◆ **What to do**
With the first line below as the start and the line containing "(101) surface of" as the end, copy every line between them exactly, ends included.

╭─ Data records

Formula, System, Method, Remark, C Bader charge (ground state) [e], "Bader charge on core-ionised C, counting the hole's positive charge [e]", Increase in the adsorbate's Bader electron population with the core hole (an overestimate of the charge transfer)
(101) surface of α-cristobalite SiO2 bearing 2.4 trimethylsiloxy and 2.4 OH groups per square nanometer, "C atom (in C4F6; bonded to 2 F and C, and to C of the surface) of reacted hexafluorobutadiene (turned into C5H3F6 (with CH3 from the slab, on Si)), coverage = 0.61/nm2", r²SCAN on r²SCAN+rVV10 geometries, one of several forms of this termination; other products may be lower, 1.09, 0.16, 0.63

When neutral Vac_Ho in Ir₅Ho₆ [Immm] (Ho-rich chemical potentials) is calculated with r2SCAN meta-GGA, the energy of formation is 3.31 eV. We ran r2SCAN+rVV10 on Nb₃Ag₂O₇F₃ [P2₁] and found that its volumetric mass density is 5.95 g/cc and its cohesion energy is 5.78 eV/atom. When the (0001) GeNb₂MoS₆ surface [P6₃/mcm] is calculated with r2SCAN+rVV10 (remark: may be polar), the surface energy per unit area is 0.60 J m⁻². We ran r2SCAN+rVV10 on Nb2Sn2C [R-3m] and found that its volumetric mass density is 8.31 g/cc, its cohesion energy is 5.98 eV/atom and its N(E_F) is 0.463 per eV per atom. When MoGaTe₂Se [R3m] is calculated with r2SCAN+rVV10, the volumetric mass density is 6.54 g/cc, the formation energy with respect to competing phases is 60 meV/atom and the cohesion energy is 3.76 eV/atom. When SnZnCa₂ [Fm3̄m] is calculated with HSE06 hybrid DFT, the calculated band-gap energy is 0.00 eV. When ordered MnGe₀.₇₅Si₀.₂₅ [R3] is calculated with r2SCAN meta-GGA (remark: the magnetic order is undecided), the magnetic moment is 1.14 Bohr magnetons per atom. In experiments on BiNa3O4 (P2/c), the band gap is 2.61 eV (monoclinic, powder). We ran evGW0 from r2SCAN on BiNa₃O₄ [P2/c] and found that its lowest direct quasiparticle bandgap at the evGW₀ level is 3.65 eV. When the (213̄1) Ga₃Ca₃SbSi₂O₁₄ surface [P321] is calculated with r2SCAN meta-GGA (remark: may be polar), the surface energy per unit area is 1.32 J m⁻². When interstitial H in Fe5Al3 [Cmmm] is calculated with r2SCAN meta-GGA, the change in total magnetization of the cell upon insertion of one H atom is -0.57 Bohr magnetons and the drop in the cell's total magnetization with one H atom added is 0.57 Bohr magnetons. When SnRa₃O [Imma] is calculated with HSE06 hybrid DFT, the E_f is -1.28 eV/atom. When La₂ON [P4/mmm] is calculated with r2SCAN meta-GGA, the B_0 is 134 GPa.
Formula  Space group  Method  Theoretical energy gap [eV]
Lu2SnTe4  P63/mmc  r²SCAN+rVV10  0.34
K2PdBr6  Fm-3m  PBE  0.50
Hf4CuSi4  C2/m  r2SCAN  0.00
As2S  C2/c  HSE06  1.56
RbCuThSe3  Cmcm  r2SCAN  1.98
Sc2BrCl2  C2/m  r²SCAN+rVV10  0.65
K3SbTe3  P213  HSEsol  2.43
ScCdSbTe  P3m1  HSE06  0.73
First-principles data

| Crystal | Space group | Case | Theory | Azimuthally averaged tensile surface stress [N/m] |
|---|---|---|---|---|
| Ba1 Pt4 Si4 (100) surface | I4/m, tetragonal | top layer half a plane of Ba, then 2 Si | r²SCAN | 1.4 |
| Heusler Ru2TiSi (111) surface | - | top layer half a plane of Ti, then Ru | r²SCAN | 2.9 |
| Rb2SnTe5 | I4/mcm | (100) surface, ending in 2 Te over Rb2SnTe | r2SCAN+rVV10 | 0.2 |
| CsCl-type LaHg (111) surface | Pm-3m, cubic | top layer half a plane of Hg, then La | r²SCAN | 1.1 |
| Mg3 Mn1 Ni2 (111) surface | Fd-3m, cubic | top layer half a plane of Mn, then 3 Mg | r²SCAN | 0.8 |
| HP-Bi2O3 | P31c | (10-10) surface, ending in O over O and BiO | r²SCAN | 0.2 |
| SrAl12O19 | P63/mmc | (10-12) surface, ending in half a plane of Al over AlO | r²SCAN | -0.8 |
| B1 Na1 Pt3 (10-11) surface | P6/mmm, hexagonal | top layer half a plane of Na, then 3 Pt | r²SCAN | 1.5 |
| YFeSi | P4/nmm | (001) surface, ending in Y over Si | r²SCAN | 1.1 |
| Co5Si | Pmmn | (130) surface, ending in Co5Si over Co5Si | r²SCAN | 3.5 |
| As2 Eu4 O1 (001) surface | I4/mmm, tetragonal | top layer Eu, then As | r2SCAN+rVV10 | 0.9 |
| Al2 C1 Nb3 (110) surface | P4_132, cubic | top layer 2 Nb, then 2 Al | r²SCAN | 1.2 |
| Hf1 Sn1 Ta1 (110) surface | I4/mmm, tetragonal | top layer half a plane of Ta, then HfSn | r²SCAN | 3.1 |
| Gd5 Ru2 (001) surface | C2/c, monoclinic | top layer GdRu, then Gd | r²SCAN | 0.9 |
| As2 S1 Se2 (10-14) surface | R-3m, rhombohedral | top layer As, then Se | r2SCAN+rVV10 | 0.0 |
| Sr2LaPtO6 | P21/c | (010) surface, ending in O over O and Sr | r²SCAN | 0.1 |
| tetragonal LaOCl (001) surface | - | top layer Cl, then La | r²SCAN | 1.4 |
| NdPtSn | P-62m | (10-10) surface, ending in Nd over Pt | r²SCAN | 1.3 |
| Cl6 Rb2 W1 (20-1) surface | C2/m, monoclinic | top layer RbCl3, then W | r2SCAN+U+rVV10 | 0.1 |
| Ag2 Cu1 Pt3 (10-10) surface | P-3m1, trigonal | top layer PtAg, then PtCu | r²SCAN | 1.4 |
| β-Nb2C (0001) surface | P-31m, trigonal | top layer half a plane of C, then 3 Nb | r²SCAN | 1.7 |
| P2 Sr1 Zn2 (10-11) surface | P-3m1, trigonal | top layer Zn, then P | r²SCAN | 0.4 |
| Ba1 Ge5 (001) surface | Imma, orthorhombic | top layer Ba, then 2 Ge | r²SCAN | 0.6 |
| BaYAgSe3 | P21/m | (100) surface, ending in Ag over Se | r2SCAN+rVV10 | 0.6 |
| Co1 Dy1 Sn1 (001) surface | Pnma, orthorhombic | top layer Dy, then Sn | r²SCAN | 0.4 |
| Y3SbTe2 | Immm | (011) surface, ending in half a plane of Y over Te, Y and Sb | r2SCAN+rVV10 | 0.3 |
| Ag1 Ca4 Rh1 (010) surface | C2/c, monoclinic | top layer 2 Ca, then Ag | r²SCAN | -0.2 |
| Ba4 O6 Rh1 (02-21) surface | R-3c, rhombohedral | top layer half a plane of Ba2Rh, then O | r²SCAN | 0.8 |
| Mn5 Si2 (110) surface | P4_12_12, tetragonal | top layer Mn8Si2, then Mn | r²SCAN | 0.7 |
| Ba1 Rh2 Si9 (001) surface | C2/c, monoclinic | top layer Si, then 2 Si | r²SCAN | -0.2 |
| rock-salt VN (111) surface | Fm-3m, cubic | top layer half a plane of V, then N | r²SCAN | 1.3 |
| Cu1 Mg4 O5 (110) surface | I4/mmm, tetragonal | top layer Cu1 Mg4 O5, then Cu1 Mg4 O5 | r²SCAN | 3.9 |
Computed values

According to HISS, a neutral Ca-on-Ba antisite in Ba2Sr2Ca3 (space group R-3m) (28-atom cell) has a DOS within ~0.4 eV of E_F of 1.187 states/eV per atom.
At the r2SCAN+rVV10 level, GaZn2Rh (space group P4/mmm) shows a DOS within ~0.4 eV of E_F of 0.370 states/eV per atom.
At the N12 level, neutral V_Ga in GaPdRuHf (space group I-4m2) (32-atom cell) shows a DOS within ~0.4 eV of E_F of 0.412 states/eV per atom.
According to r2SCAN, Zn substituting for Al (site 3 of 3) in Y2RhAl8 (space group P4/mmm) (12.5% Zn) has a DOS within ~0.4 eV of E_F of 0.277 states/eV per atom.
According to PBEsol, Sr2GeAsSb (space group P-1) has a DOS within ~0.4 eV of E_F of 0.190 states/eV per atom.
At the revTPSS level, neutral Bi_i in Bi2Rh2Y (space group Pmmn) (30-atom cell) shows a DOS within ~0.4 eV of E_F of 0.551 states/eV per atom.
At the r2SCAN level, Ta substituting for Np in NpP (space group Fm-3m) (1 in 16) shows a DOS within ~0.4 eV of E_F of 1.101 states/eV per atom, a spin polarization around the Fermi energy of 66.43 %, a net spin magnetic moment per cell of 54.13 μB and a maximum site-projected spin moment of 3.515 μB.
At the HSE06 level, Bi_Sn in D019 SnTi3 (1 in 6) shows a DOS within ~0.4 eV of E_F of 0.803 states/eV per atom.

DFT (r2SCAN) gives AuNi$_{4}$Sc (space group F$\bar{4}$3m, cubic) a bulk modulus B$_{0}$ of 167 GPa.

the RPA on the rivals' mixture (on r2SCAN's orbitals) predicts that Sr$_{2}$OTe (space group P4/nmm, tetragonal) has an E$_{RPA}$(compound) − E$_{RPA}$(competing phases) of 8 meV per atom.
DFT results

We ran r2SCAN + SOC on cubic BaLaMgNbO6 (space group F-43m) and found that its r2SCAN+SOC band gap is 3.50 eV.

╰─

◆ **The answer**
Formula, System, Method, Remark, C Bader charge (ground state) [e], "Bader charge on core-ionised C, counting the hole's positive charge [e]", Increase in the adsorbate's Bader electron population with the core hole (an overestimate of the charge transfer)
(101) surface of α-cristobalite SiO2 bearing 2.4 trimethylsiloxy and 2.4 OH groups per square nanometer, "C atom (in C4F6; bonded to 2 F and C, and to C of the surface) of reacted hexafluorobutadiene (turned into C5H3F6 (with CH3 from the slab, on Si)), coverage = 0.61/nm2", r²SCAN on r²SCAN+rVV10 geometries, one of several forms of this termination; other products may be lower, 1.09, 0.16, 0.63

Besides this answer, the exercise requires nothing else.